**Your goal**
From the data below, repeat exactly the lines from the line with "splitting | 1013 |" to the line with "splitting | 203 |", both included.

Stored items:
────────────────────
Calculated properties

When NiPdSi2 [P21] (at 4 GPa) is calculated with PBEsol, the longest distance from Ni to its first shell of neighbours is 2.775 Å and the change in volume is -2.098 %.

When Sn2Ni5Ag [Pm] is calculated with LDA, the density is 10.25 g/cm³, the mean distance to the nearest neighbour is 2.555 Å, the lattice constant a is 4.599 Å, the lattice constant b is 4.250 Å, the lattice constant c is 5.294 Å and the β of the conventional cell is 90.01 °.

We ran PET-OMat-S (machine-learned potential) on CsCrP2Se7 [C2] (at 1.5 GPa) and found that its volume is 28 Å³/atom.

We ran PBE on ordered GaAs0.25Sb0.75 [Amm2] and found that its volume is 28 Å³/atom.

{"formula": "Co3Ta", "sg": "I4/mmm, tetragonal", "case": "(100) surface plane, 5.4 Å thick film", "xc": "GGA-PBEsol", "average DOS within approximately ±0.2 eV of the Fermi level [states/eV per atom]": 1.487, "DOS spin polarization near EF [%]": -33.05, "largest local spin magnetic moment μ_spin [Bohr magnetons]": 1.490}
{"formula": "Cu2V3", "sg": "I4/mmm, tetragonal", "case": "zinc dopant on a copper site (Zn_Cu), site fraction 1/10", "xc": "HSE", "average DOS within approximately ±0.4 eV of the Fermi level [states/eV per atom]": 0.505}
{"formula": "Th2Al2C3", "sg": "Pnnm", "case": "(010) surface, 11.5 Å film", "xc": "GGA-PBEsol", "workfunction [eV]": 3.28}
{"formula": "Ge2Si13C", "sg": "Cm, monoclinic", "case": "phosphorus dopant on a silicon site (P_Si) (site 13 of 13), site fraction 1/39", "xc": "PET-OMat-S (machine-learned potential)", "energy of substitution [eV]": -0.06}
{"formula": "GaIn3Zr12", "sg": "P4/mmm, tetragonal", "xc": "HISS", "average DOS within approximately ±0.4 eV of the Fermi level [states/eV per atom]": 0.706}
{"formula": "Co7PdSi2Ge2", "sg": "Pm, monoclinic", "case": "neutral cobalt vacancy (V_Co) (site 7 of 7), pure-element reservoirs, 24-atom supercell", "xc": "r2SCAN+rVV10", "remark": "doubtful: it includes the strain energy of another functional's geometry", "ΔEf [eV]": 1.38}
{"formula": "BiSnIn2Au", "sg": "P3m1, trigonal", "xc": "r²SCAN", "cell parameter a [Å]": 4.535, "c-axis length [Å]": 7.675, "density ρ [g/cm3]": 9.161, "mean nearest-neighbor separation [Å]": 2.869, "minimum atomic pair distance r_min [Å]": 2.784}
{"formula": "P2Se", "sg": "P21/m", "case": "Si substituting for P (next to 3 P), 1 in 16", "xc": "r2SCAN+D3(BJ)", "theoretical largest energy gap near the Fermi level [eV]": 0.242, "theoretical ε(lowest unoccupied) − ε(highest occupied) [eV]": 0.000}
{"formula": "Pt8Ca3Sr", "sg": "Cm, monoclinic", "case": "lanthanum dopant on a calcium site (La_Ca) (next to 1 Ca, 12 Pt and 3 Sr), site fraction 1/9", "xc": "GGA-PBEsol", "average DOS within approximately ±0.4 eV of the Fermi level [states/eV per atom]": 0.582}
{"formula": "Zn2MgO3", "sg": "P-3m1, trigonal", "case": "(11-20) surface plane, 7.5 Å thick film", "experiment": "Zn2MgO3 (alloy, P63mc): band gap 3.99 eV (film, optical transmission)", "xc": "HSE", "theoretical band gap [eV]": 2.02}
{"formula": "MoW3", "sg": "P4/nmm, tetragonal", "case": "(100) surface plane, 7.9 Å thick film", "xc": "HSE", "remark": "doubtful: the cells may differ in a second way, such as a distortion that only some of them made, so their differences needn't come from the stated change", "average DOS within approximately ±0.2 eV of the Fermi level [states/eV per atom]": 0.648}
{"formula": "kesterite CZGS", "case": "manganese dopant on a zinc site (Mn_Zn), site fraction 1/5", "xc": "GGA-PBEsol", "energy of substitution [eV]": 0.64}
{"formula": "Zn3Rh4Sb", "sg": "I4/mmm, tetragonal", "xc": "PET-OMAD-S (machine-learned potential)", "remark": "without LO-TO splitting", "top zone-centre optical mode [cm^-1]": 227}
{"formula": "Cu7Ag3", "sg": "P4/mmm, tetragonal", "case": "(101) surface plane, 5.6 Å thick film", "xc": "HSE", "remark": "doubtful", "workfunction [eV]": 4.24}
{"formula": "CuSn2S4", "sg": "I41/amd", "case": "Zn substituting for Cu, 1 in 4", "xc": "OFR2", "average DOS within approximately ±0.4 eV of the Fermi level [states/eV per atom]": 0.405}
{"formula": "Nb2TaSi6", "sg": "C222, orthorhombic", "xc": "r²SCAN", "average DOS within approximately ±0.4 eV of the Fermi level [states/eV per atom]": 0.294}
────────────────────
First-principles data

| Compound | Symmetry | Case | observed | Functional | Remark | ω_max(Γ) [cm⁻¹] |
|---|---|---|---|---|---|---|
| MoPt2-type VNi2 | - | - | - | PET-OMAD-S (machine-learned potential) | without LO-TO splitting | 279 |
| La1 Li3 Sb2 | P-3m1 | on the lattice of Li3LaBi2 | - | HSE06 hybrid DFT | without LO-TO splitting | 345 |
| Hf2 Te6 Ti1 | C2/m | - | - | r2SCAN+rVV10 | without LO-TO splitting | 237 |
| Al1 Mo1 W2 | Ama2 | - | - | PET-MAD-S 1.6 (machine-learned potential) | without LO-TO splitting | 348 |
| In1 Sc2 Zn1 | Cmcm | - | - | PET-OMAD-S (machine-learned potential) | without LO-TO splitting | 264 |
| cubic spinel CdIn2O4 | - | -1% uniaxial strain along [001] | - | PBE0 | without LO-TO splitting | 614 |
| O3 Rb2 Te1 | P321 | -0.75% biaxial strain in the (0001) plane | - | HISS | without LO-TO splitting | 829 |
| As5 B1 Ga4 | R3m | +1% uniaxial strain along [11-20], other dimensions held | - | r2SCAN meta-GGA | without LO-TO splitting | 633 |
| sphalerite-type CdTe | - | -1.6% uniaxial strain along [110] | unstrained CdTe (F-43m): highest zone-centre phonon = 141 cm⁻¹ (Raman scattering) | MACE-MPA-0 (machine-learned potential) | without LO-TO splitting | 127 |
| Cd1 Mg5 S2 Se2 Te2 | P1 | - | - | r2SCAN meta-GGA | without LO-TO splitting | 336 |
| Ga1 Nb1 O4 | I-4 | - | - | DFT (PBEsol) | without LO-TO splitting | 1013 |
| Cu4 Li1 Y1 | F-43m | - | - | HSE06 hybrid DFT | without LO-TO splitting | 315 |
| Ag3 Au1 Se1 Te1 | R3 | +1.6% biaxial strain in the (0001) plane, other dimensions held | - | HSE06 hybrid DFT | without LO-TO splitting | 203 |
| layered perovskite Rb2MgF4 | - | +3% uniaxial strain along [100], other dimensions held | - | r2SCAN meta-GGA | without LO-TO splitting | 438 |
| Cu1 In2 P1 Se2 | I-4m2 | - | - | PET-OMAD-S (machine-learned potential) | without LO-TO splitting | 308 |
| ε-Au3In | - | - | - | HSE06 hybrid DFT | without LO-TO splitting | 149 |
────────────────────
**Finished exercise**
| Ga1 Nb1 O4 | I-4 | - | - | DFT (PBEsol) | without LO-TO splitting | 1013 |
| Cu4 Li1 Y1 | F-43m | - | - | HSE06 hybrid DFT | without LO-TO splitting | 315 |
| Ag3 Au1 Se1 Te1 | R3 | +1.6% biaxial strain in the (0001) plane, other dimensions held | - | HSE06 hybrid DFT | without LO-TO splitting | 203 |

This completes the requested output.